Lines holding the word "dimension" are the ones to copy from the data below.
++++ Supplied records ++++
| crystal | case | theory | remark | nuclear quadrupole coupling constant C_Q of ⁶⁷Zn [MHz] | quadrupolar asymmetry |
|---|---|---|---|---|---|
| a-InGaZnO4 | Zn atom (with a share of the trapped electrons; neighbours O at 1.99, 2.04, 2.04 and 2.19 Å; nearest metal In at 2.67 Å; 2.19 Å from the defect) at an O vacancy holding one H (charge -1; as H on metal; the missing O was bonded to 2 In, 1 Ga and 1 Zn; nearest metals In at 2.1 Å, Ga at 2.1 Å, Zn at 2.2 Å, In at 2.3 Å and Zn at 3.3 Å) | r2SCAN | such values missed their lab check; a learned potential made the glass; it may ionize in a larger cell; metals trap two of the electrons, and in HSE06 such forms are almost never as stable as charge +1 | 9.0 | 0.34 |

Calculated properties

* IrZrSi [No. 62], (100)-oriented surface, 9.8 Å thin film: vdW-DF2 (remark: doubtful: it includes the strain energy of another functional's geometry) γ_surf 2.28 J/m²
* VPt3 [P63/mmc], (0001) surface, 8.9 Å film: TM (remark: doubtful: it includes the strain energy of another functional's geometry) γ_surf 2.17 J/m²
* 1T-silicon ditelluride, Ir_Si, 1 in every 9 substituted: rev-vdW-DF2 D(E) averaged from about 0.4 eV below to about 0.4 eV above E_F 0.466 states/eV per atom
* V4Rh [C2/m], (010) surface, 6.2 Å film: r²SCAN+SOC work function Φ 4.65 eV
* ordered MgGa0.5In1.5O4 [No. 160]: HSE06 V/N 12.0 Å3/atom
* AlFe3V2 [No. 123]: PBEsol transverse sound velocity v_t of the polycrystalline aggregate 3.957 km/s, elastic Debye temperature θ_D 584.7 K
* ordered BeS0.5Se0.5 [No. 122], As_S, 1 in every 8 substituted: DD-RSH-CAM (remark: doubtful: differences from other cells or methods may come from unequal k-meshes, smearings or other settings) calculated widest band gap in the vicinity of the Fermi level 2.080 eV, net spin magnetic moment per cell 1 μB, max. atomic spin moment m_s 0.317 μB
* Mn3Ga4 [R-3m], neutral Ga-on-Mn antisite (11-fold site), 28-atom cell: PBEsol D(E) averaged from about 0.4 eV below to about 0.4 eV above E_F 0.598 states/eV per atom, spin polarization ratio near the Fermi energy -43.93 %, net spin magnetic moment per cell 24.29 μB, max. atomic spin moment m_s 2.405 μB
* CuCd2P2O8 [No. 2], (001)-oriented surface, 13.0 Å thin film: r2SCAN net magnetic moment μ 0.08 μB per atom
* SnCa2S4 [No. 55], (100)-oriented surface, 14.1 Å thin film: r2SCAN γ_surf 0.90 J/m²
* RuSc2Mg3 [No. 123], Ca_Mg (next to 12 Mg), 1 in every 27 substituted: SOGGA D(E) averaged from about 0.4 eV below to about 0.4 eV above E_F 0.469 states/eV per atom
* LaAg4Sn [F-43m], Pb substituting for Sn, 12.5% Pb: r2SCAN lattice parameter a 8.033 Å, average nearest-neighbor distance at the 16-coordinate dopant site 3.379 Å, per-atom volume change ΔV/V_0 0.282 %
* Sn3TaSSe7 [No. 156], Br_S, 1 in every 4 substituted: LDA D(E) averaged from about 0.4 eV below to about 0.4 eV above E_F 0.276 states/eV per atom
* GaGe2Sb [I-42d]: PBEsol D(E) averaged from about 0.4 eV below to about 0.4 eV above E_F 0.073 states/eV per atom, isotropic shear modulus μ (Hill approximation) 34.15 GPa, VRH-averaged elastic modulus E 85.10 GPa, elastic stiffness coefficient c11 87.90 GPa, elastic stiffness coefficient c12 40.50 GPa, elastic stiffness coefficient c13 39.01 GPa
* VCu3S4 [No. 121], Ti_V, 1 in every 4 substituted: r2SCAN lattice parameter a 5.244 Å, unit cell dimension c 10.39 Å, average nearest-neighbor distance at the 4-coordinate dopant site 2.283 Å, per-atom volume change ΔV/V_0 0.828 %
* RuTi5 [No. 194], (10-10)-oriented surface, 9.4 Å thin film: HSE06 calculated electronic band gap 0.00 eV
* triiron aluminide (Fe3Al) [No. 139], (100)-oriented surface, 10.0 Å thin film: HISS (remark: doubtful: the run may have ended in a false, metastable or unconverged electronic or spin state) work function Φ 4.60 eV
* Nb2TiGe2 [No. 127], neutral V_Ti, 30-atom host supercell, chemical potentials taken from the elemental phases: PBEsol ΔE_f 3.11 eV
* InGeTe3 [No. 11]: PBEsol lowest zone-centre optic mode frequency (negative when imaginary) 21.52 1/cm
* V6SnGe [Pm-3], Si substituting for Ge, 1 in 4: HSE06 D(E) averaged from about 0.4 eV below to about 0.4 eV above E_F 0.872 states/eV per atom
* Hg2CdSTe2 [No. 44], (100)-oriented surface, 11.2 Å thin film: SCAN+rVV10 valence band maximum below the vacuum level 5.22 eV
* ordered Sr0.5Ca0.5ZnSn [No. 156], (11-20)-oriented surface, 7.0 Å thin film: vdW-DF2 (remark: doubtful: it includes the strain energy of another functional's geometry) γ_surf 0.66 J/m²
* Ag3PSe4 [No. 121]: r2SCAN m_e* 0.11 m0
* TaMo3CN3 [P3m1], neutral C-on-N antisite (site 2 of 3), 32-atom cell: r2SCAN D(E) averaged from about 0.4 eV below to about 0.4 eV above E_F 0.300 states/eV per atom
Calculated properties

Cu2SrGeS2Se2 (space group No. 5)
functional: r2SCAN
mean Cu-site bond distance (CN = 5): 2.674 Å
DFT results

* Zr5Al6C9 (No. 166), dilute O dopant: DFT (r2SCAN) ΔH_sol(O on C site) -4.10 eV, ΔH_sol(O on C site) at saturation 1.32 eV, misfit volume of substitutional oxygen on the carbon sublattice -1.4 Å^3
* Ca15Zn4BeO20 (No. 1): r2SCANh static dielectric constant κ 15.1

Crystal & Case & Theory & Result \\
\hline
an isolated pair of neutral W atoms & lowest electronic state found, spin-unrestricted & scalar-relativistic r2SCAN & total spin squared ⟨S²⟩ at an interatomic distance of 0.45 Å 0.00; total spin squared ⟨S²⟩ at an interatomic distance of 0.5 Å 2.01; total spin squared ⟨S²⟩ at an interatomic distance of 0.6 Å 2.00; total spin squared ⟨S²⟩ at an interatomic distance of 0.7 Å 2.00; total spin squared ⟨S²⟩ at an interatomic distance of 0.8 Å 0.95; total spin squared ⟨S²⟩ at an interatomic distance of 0.9 Å 0.75 \\
two-atom system of uncharged Nb and Ag in free space & lowest electronic state found, spin-unrestricted & scalar-relativistic r2SCAN & total spin squared ⟨S²⟩ at an interatomic distance of 0.7 Å 6.03; total spin squared ⟨S²⟩ at an interatomic distance of 0.8 Å 6.04; total spin squared ⟨S²⟩ at an interatomic distance of 0.9 Å 6.04; total spin squared ⟨S²⟩ at an interatomic distance of 1 Å 6.04; total spin squared ⟨S²⟩ at an interatomic distance of 1.1 Å 6.04; total spin squared ⟨S²⟩ at an interatomic distance of 1.2 Å 6.03 \\
two-atom system of uncharged K and Ti in free space & lowest electronic state found, spin-unrestricted & scalar-relativistic r2SCAN & total spin squared ⟨S²⟩ at an interatomic distance of 0.2 Å 0.78; total spin squared ⟨S²⟩ at an interatomic distance of 0.25 Å 3.75; total spin squared ⟨S²⟩ at an interatomic distance of 0.3 Å 3.75; total spin squared ⟨S²⟩ at an interatomic distance of 0.35 Å 3.75; total spin squared ⟨S²⟩ at an interatomic distance of 0.4 Å 0.76; total spin squared ⟨S²⟩ at an interatomic distance of 0.45 Å 0.75 \\
two-atom system of uncharged Si and Tl in free space & lowest electronic state found, spin-unrestricted & scalar-relativistic r2SCAN & total spin squared ⟨S²⟩ at an interatomic distance of 0.6 Å 0.75; total spin squared ⟨S²⟩ at an interatomic distance of 0.7 Å 0.76; total spin squared ⟨S²⟩ at an interatomic distance of 0.8 Å 0.75; total spin squared ⟨S²⟩ at an interatomic distance of 0.9 Å 0.76; total spin squared ⟨S²⟩ at an interatomic distance of 1 Å 0.76; total spin squared ⟨S²⟩ at an interatomic distance of 1.1 Å 0.76 \\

Simulation summary

compound, symmetry, case, observed, functional, result
15R-ZnS, R3m, "(11-20) surface, 5.8 Å film", ZnS (phase not stated): ionisation energy = 7.5 eV, LDA, ionization potential 6.24 eV
ordered Hf0.5Zr0.5O2, "I4_1/a, #88", "neutral interstitial zirconium, 24-atom cell, from the pure elements", -, GGA-PBEsol, formation energy 2.92 eV
Cs3Bi2AsF18, "P-3, #147", -, -, PET-MAD-S 1.6 (machine-learned potential), volume 18.4 Å³/atom
PtZnSn2, P-3m1, "(10-10) surface, 3.8 Å film", -, GGA-PBEsol, work function 4.33 eV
## Ti4Si3C (Pm-3m, cubic)
r2SCAN meta-GGA results
remark: doubtful: the cell and its end members may not have kept one structure
excess enthalpy over a mechanical mixture of Fm-3m TiC and Fm-3m TiSi: 300.3 meV per atom

## Ti2SiC (P4/mmm)
GGA-PBEsol results
remark: doubtful: the cell and its end members may not have kept one structure
excess enthalpy over a mechanical mixture of Fm-3m TiC and Fm-3m TiSi: 440.3 meV per atom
{"compound": "ordered Hf0.75Zr0.25Mn2", "space_group": "#156", "method": "PET-OMat-S (machine-learned potential)", "volume [Å^3/atom]": 14}
{"compound": "AlB3Sb2As2", "space_group": "Pm", "method": "MACE-MPA-0 (machine-learned potential)", "volume [Å^3/atom]": 19}
{"compound": "AgCo", "space_group": "#166", "method": "EAM (force field)", "volume [Å^3/atom]": 14}
{"compound": "cubic perovskite TaSrO3", "space_group": "#221", "method": "revPBE", "volume [Å^3/atom]": 14}
{"compound": "In2AlGa5O12", "space_group": "P1", "method": "MACE-MPA-0+D3(BJ) (machine-learned potential)", "volume [Å^3/atom]": 11}
{"compound": "NiCoFe", "space_group": "#44", "method": "DFT (PBE)", "volume [Å^3/atom]": 11}
{"compound": "GeBi2Te4", "space_group": "#160", "method": "rev-vdW-DF2", "volume [Å^3/atom]": 33, "measured": "GeBi2Te4 (R-3m): volume = 29.61 Å³/atom (diffraction)"}
{"compound": "GeSi3", "space_group": "Imm2", "method": "rev-vdW-DF2", "volume [Å^3/atom]": 21}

DFT results

## monoclinic ordered W0.5Mo0.5O2 (Cm, #8)
r2SCAN results
directionally averaged hole effective mass (harmonic mean): 0.488 m0

## cubic Pb2HfTiO6 (Fm-3m, #225)
PBEsol results
directionally averaged hole effective mass (harmonic mean): 0.433 m0
G_Hill: 75.38 GPa
aggregate Young's modulus Y (VRH): 199.2 GPa
C11: 333.2 GPa
C12: 112.0 GPa

## rhombohedral K2TaNbO6 (R3m, #160), +2.25% (0001) biaxial strain, out-of-plane dimension fixed
r2SCAN results
remark: doubtful
directionally averaged hole effective mass (harmonic mean): 1.695 m0

## orthorhombic BaSrZr2O6 (Amm2, #38), under +3% shear between [010] and [001]
PBE results
remark: doubtful
directionally averaged hole effective mass (harmonic mean): 1.505 m0

## SnSiO4 (Ima2)
PBE results
remark: doubtful
directionally averaged hole effective mass (harmonic mean): 1.784 m0

## orthorhombic GeSi2O6 (C222, #21), +1% axial strain along [001] at fixed cross-section
PBE results
remark: doubtful
directionally averaged hole effective mass (harmonic mean): 2.995 m0

## tetragonal MgSn2ZnO4 (P4/nmm, #129), external pressure of 4 GPa
PBE+D3(BJ) results
directionally averaged hole effective mass (harmonic mean): 0.662 m0

## orthorhombic ordered Hf0.5Zr0.5O2 (Cmmm, #65)
PBEsol results
directionally averaged hole effective mass (harmonic mean): 1.945 m0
++++
# Result of this task
* VCu3S4 [No. 121], Ti_V, 1 in every 4 substituted: r2SCAN lattice parameter a 5.244 Å, unit cell dimension c 10.39 Å, average nearest-neighbor distance at the 4-coordinate dopant site 2.283 Å, per-atom volume change ΔV/V_0 0.828 %
## rhombohedral K2TaNbO6 (R3m, #160), +2.25% (0001) biaxial strain, out-of-plane dimension fixed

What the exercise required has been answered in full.